Me collecting data with a tablet with the preloaded survey. All our data collection is done digitally. This year I had the chance to personally collect data from the youth participating in our annual RUFC Football and Health Camp. We seek to collect data from our campers to help inform and focus our educational efforts and to generate evidence of a sustainable and measurable impact resulting from our programming. Thanks to a strenuous collective effort, led by USC faculty and students and GHN (U) staff, we’ve managed to survey over 300 youth and compile a unique set of data. You can read the final survey report HERE. (Note – our research was approved by the necessary ethics committees in the US and in Uganda.)
RUFC team member surveying an adolescent girl participating in camp.
I feel very lucky to have had the opportunity to participate in the data collection and found great value in the process. By conducting interviews, I personally discovered a deeper connection with, and understanding of, the youth whom we serve. In asking questions regarding their knowledge and beliefs about health and wellness, I was reminded that the reason we fundraise and organize these camps is for the benefit of the youth. Their responses reinforced the need for health education programming and the need for RUFC (and me personally) to continue advocating and fundraising has never been clearer to me.
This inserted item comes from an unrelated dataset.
Simulation summary

α-cristobalite SiO2(101) with 4.9 single silanols per nm², reaction O-Ru(C5H5)* + H2O + H2O → O-Ru(OH)* + CpH + H2O (co-reactant's ligand exchange; following O-H* + RuCp2 → O-Ru(C5H5)* + CpH; the grafted Ru is bonded to one O and one OH of the surface), 1.63 nm² cell by r2SCAN+rVV10 (remark: not checked against measurements) → co-adsorption energy of both molecules before reaction (negative if bound) -1.75 eV, reaction energy (from the separated reactants to the separated products) 2.61 eV, reaction energy (from the separated reactants to the separated products, at the best site found) 2.20 eV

Me participating on a panel as part of Globemed USC’s annual event. Last March, I served on a panel at USC and the panelists spoke extensively about the disconnect between the benefactor and beneficiary in philanthropy. One of the panelist used the example of an organization purchasing and distributing numerous mosquito nets, only for them to be used as fishing nets. I argued then, and still believe now, that the organization in question was wrong in assuming that malaria was the most pressing problem for this community. Or that their ‘misuse’ of the nets was ill-informed or ‘wrong’. Based on their behavior, I argued, food security or economic income from fish was clearly perceived as more important than the need to sleep under a net. One of the things I have learned over the past five years is that data needs to be collected and communities need to inform any effective programming. This is true for RUFC, there are gaps that lie between us and the communities we seek to assist. Through the data collection and analysis process, I believe we have taken steps towards overcoming that gap. In addition, data collection and analysis is likely to be integral to many of the career paths which I will have to decide between in the coming years. It couldn’t hurt to get a little head start!